With as-a-service infatuation showing no signs of slowing down in 2018, Australian businesses are craving new ways to consume technology.
Step forward Sliced Tech, capitalising on increased adoption through a tailored approach to services.
“Customers are looking to tailor services to their requirements rather than fit into commoditised offerings,” Sliced Tech CEO, Jason McClure, said.
With a rich pedigree in delivering customer outcomes, spanning public, private and hybrid cloud platforms, the managed service provider (MSP) aims to leverage long-standing market expertise in a bid to drive further growth in 2018.

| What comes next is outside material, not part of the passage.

["N", 0.5717, 0.2816, 0.7325], ["Si", 0.26, 0.2919, 0.8327], ["O", 0.3043, 0.757, 0.7235], ["N", 0.9946, 0.4165, 0.8476], ["N", 0.4012, 0.0297, 0.8311], ["N", 0.6924, 0.5429, 0.7323], ["N", 0.1365, 0.9584, 0.8487], ["B", 0.7317, 0.7018, 0.8443], ["Si", 0.3904, 0.8626, 0.7493], ["Si", 0.3604, 0.8476, 0.9107], ["O", 0.497, 0.6201, 0.7222], ["Si", 0.1413, 0.6292, 0.7242], ["Si", 0.7579, 0.3271, 0.9273], ["N", 0.8483, 0.8545, 0.6544], ["N", 0.3064, 0.2461, 0.9143], ["B", 0.0151, 0.4504, 0.8168], ["N", 0.7535, 0.5916, 0.9067], ["O", 0.4017, 0.437, 0.8432], ["N", 0.4829, 0.1291, 0.6808], ["Si", 0.4468, 0.5589, 0.8679], ["Si", 0.1177, 0.118, 0.7157], ["B", 0.6125, 0.6046, 0.9571], ["N", 0.1672, 0.5562, 0.8129], ["B", 0.2089, 0.4247, 0.7067], ["N", 0.2297, 0.6711, 0.9168], ["N", 0.3584, 0.1798, 0.9608], ["O", 0.4268, 0.5556, 0.9041], ["N", 0.4008, 0.0184, 0.7449], ["Si", 0.6461, 0.8428, 0.9309], ["Si", 0.3264, 0.1032, 0.9276], ["B", 0.8052, 0.7075, 0.6609], ["Si", 0.4675, 0.3569, 0.6541], ["B", 0.8037, 0.125, 0.9415], ["N", 0.951, 0.9027, 0.7883], ["O", 0.0251, 0.0494, 0.745], ["B", 0.7359, 0.6343, 0.7574], ["N", 0.6908, 0.137, 0.7611], ["Si", 0.0397, 0.0434, 0.8611], ["B", 0.0421, 0.553, 0.6684], ["N", 0.7845, 0.9892, 0.9437], ["Si", 0.1606, 0.573, 0.8494], ["N", 0.6842, 0.6738, 0.6798], ["N", 0.1399, 0.3741, 0.9124], ["N", 0.3002, 0.7914, 0.7804], ["N", 0.7556, 0.8133, 0.9097], ["N", 0.2928, 0.5737, 0.8674], ["B", 0.1496, 0.7417, 0.7809], ["N", 0.594, 0.325, 0.6412], ["B", 0.6982, 0.4129, 0.7357], ["Si", 0.3447, 0.3221, 0.9491], ["O", 0.8738, 0.7357, 0.8472], ["N", 0.6084, 0.826, 0.6476], ["O", 0.4557, 0.4939, 0.6404], ["N", 0.4286, 0.0272, 0.9209], ["O", 0.7691, 0.4597, 0.8651], ["O", 0.1681, 0.9642, 0.7618], ["B", 0.6653, 0.9991, 0.7694], ["B", 0.5525, 0.1906, 0.6529], ["N", 0.5438, 0.0676, 0.6401], ["Si", 0.8436, 0.2928, 0.7677], ["Si", 0.9175, 0.5419, 0.7707], ["B", 0.5145, 0.1307, 0.8127], ["N", 0.1538, 0.4804, 0.7279], ["N", 0.7585, 0.6404, 0.9594], ["N", 0.3464, 0.6651, 0.641], ["O", 0.1827, 0.9563, 0.9175], ["N", 0.9928, 0.275, 0.7622], ["Si", 0.0415, 0.777, 0.8416], ["Si", 0.9274, 0.4888, 0.8712], ["O", 0.2977, 0.4935, 0.6852], ["O", 0.5946, 0.7304, 0.9592], ["O", 0.6156, 0.9721, 0.8458], ["N", 0.5257, 0.8852, 0.9216], ["Si", 0.5323, 0.7112, 0.7516], ["O", 0.6478, 0.1485, 0.8153], ["Si", 0.5861, 0.5528, 0.7058], ["Si", 0.1579, 0.2329, 0.8984], ["Si", 0.0825, 0.3574, 0.9485], ["O", 0.2051, 0.8607, 0.9656], ["Si", 0.4446, 0.9141, 0.8468], ["N", 0.0253, 0.4775, 0.6438], ["N", 0.9099, 0.4179, 0.7951], ["B", 0.6023, 0.6928, 0.794], ["O", 0.3628, 0.8643, 0.8762], ["Si", 0.9055, 0.957, 0.9265], ["O", 0.5027, 0.1959, 0.7887], ["Si", 0.2674, 0.5435, 0.9035], ["N", 0.9824, 0.6904, 0.936], ["O", 0.4363, 0.8689, 0.6731], ["N", 0.154, 0.2217, 0.8614], ["N", 0.4558, 0.6498, 0.7862], ["N", 0.818, 0.4107, 0.7471], ["B", 0.7159, 0.4616, 0.892], ["O", 0.0219, 0.0133, 0.6905], ["O", 0.3964, 0.7703, 0.8297], ["O", 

0.2, "vacancies'_and_guest_anions'_sites": [{"what": "anion vacancy", "bonded_sites": ["Hf", "Hf", "Hf", "Hf"], "nearest_vacancy_A": 3.8}, {"what": "anion vacancy", "bonded_sites": ["Hf", "Hf", "Hf", "Hf"], "nearest_vacancy_A": 2.5}, {"what": "anion vacancy", "bonded_sites": ["Hf", "Hf", "Hf"], "nearest_vacancy_A": 2.5}], "effective_polar_frequency_per_cm": 353, "ions'_part_of_the_permittivity_33": {"linear": 13.1, "between fields of ±1 MV/cm": 13.1}}}}, "changes": {"from": "HfO2, stress-free", "the polar phase's mean static permittivity": {"r²SCAN+rVV10": 0.5, "r²SCAN": 0.4, "PBEsol": 0.5, "LDA": 0.6, "HSE06": 0.3, "methods_agree_on_the_sign": "yes"}, "the polar phase's e33, in C/m²": {"r²SCAN+rVV10": -0.4, "r²SCAN": -0.33, "PBEsol": -0.4, "LDA": -0.48, "HSE06": -0.27, "methods_agree_on_the_sign": "yes"}, "the polar phase's d33 with its plane clamped, in pm/V": {"r²SCAN+rVV10": -1.64, "r²SCAN": -1.32, "PBEsol": -1.74, "LDA": -2.08, "HSE06": -1.11, "methods_agree_on_the_sign": "yes"}, "the tetragonal phase's mean static permittivity": {"r²SCAN+rVV10": -9.8, "r²SCAN": -73.4, "PBEsol": -8.0, "LDA": -0.2, "HSE06": -6.2, "methods_agree_on_the_sign": "too close to tell"}, "the monoclinic phase's mean static permittivity": {"r²SCAN+rVV10": 0.4, "r²SCAN": 0.4, "PBEsol": 0.5, "LDA": 0.6, "HSE06": 0.2, "methods_agree_on_the_sign": "too close to tell"}}, "r²SCAN+rVV10_structure_of_the_polar_phase": {"cell_A": [[10.463, 0.0, 0.0], [0.0, 10.025, 0.0], [0.0, 0.0, 10.027]], "fractional_positions": {"Hf": "0.9812 0.9916 0.9988; 0.9834 0.9905 0.5012; 0.0192 0.7570 0.7481; 0.0175 0.7592 0.2483; 0.9833 0.4921 0.0008; 0.9837 0.4903 0.4982; 0.0168 0.2592 0.7499; 0.0157 0.2582 0.2489; 0.7664 0.9913 0.7536; 0.7668 0.9915 0.2497; 0.7327 0.7617 0.9972; 0.7323 0.7597 0.5028; 0.7663 0.4920 0.7497; 0.7664 0.4927 0.2489; 0.7329 0.2597 0.0013; 0.7339 0.2583 0.4991; 0.4834 0.9890 0.9966; 0.4825 0.9906 0.5031; 0.5156 0.7596 0.7546; 0.5176 0.7586 0.2490; 0.4835 0.4911 0.0014; 0.4844 0.4914 0.4991; 0.5163 0.2581 0.7502; 0.5160 0.2577 0.2493; 0.2646 0.9897 0.7537; 0.2666 0.9912 0.2492; 0.2358 0.7607 0.9982; 0.2340 0.7589 0.5003; 0.2672 0.4902 0.7493; 0.2662 0.4913 0.2497; 0.2334 0.2590 0.0004; 0.2342 0.2578 0.4994", "O": "0.8811 0.8538 0.6322; 0.8683 0.8532 0.3752; 0.8818 0.8522 0.1178; 0.9340 0.5915 0.8189; 0.8157 0.5885 0.5660; 0.9360 0.5878 0.3148; 0.8151 0.5881 0.0651; 0.8679 0.3542 0.8740; 0.8825 0.3550 0.6248; 0.8675 0.3543 0.3742; 0.8823 0.3553 0.1248; 0.9351 0.0857 0.8154; 0.8156 0.0873 0.5637; 0.9358 0.0865 0.3161; 0.8171 0.0918 0.0709; 0.6301 0.8966 0.6326; 0.6181 0.8966 0.3758; 0.6322 0.8987 0.1182; 0.6877 0.6678 0.8138; 0.5654 0.6625 0.5643; 0.6855 0.6636 0.3169; 0.5673 0.6607 0.0683; 0.6183 0.3975 0.8742; 0.6328 0.3949 0.6253; 0.6178 0.3953 0.3744; 0.6321 0.3959 0.1252; 0.6825 0.1589 0.8209; 0.5655 0.1615 0.5669; 0.6852 0.1614 0.3158; 0.5644 0.1632 0.0652; 0.3800 0.8531 0.6321; 0.3686 0.8536 0.3750; 0.3828 0.8523 0.1183; 0.4346 0.5898 0.8198; 0.3153 0.5873 0.5658; 0.4356 0.5886 0.3155; 0.3155 0.5884 0.0666; 0.3689 0.3528 0.8745; 0.3831 0.3542 0.6248; 0.3676 0.3546 0.3746; 0.3818 0.3543 0.1250; 0.4366 0.0825 0.8135; 0.3155 0.0873 0.5661; 0.4353 0.0873 0.3176; 0.3155 0.0878 0.0659; 0.1143 0.8934 0.8747; 0.1319 0.8957 0.6241; 0.1182 0.8957 0.3745; 0.1327 0.8963 0.1242; 0.1901 0.6644 0.8136; 0.0651 0.6615 0.5653; 0.1847 0.6620 0.3167; 0.0669 0.6627 0.0651; 0.1181 0.3977 0.8742; 0.1326 0.3951 0.6245; 0.1176 0.3945 0.3743; 0.1321 0.3961 0.1249; 0.1851 0.1627 0.8171; 0.0651 0.1617 0.5665; 0.1853 0.1613 0.3153; 0.0645 0.1634 0.0648"}}, "notes_on_the_results": {"doubts": ["In r²SCAN the tetragonal cell has distorted with the cell's own period, and only 65% of the Hf and Zr that could have eight bonds keep them. That can halve its permittivity. The other methods are in a less distorted form.", "In r²SCAN+rVV10 the tetragonal cell would deform if it were wholly free, so its permittivity is only that of a held cell. The other methods weren't tested for that."]}, "run_times": ["one phase's search with PET-MAD, and its r²SCAN+rVV10 relaxations in our DFT code, 3 runs (96 atoms): 83 to 106 s each on 4 vCPUs (AMD EPYC).", "r²SCAN+rVV10 single points in our DFT code with a vacancy on each distinct site, and relaxations with steps from PET-MAD, 9 runs (93 to 95 atoms): 320 to 3,115 s each on 4 vCPUs (AMD EPYC).", "r²SCAN+rVV10 relaxations and responses to fields and strains, for 3 phases, in our DFT code (93 atoms): 254 s on one H200.", "the phases relaxed again in r²SCAN, in our DFT code, with steps from PET-MAD (93 atoms): 632 s on 4 vCPUs (AMD EPYC).", "r²SCAN relaxations and responses to fields and strains, for 3 phases, in our DFT code (93 atoms): 122 s on one H200.", "the phases relaxed again in PBEsol, in our DFT code, with steps from PET-MAD (93 atoms): 400 s on 4 vCPUs (AMD EPYC).", "PBEsol relaxations and responses to fields and strains, for 3 phases, in our DFT code (93 atoms): 109 s on one H200.", "the phases relaxed again in LDA, in our DFT code, with steps from PET-MAD (93 atoms): 426 s on 4 vCPUs (AMD EPYC).", "LDA relaxations and responses to fields and strains, for 3 phases, in our DFT code (93 atoms): 109 s on one H200.", "HSE06 relaxations and responses to fields and strains, for 3 phases, in our DFT code (93 atoms): 593 s on one H200."]}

“We’re unique in that we tailor services for our customers efficiently and have a strong track record with many reference customers,” McClure added. “If we didn’t tailor our offerings we wouldn’t be able to differentiate ourselves.”
McClure said Sliced Tech — which was founded in 2011 — goes deep within the business of a customer to understand specific requirements, before aligning offerings capable of meeting end- user requirements.
“For example, whilst we broker Microsoft Office 365, which is a great product, it doesn’t always address every customer requirement,” McClure explained. “Which is why we offer alternative services that are tailored to the specific needs of our customer segment.”
Sliced Tech’s focus comes amidst an onslaught of as-a-service activity across Australia, as businesses pursue new consumption models within IT environments.
“A lot of our customers are seeking to consume desktop as-a-service and their data centre being delivered as-a- service,” McClure added.
But as explained by McClure, customers are moving more towards software-as-a-service (SaaS) and platform-as-a-service (PaaS) offerings, rather than consuming only infrastructure-as-a-service (SaaS).
“Customers are looking for support in the transformation but they still want to feel that they have control, as they are going to be held accountable internally by the business,” McClure said. “They are often seeking to adopt point solutions from different providers rather than undertaking single organisation-wide IT contracts.”
During the past seven years, McClure said the business has ensured that the core foundations of the company remain in place, providing a platform to keep evolving through services and customer engagement.
A key indicator of such evolution is through the cloud, with the MSP extending management portal capabilities to public cloud providers such as Microsoft Azure, enabling customers to orchestrate across different platforms.
“We’ve also been at the forefront of delivering Hadoop-based big data and business intelligence platforms as-a-service to government,” McClure added. “We cannot afford to stop taking on new challenges as it is a pre-requisite for our growth.
“But we are careful to manage the challenges and only take them to market when we are confident that we can deliver them to the standard we want to be held to.”
When selling to government, McClure said MSPs have “a lot more” process to follow, with sales cycles becoming more formalised as a result.
“We often have more flexibility and agility in our sales processes with commercial customers but that can also lead to commercial customers not being as sure on what they are getting when they start out,” he added.
“Commercial sales tend to be more business outcomes focused whilst government sales tend to be more requirements focused. This is appropriate as government customers tend to have higher compliance hurdles to ensure they meet.”
In looking ahead, McClure said Sliced Tech will focus on continuing the growth of direct and indirect business through Australian Government customers, alongside embarking on a nationwide expansion through Queensland and New South Wales (NSW).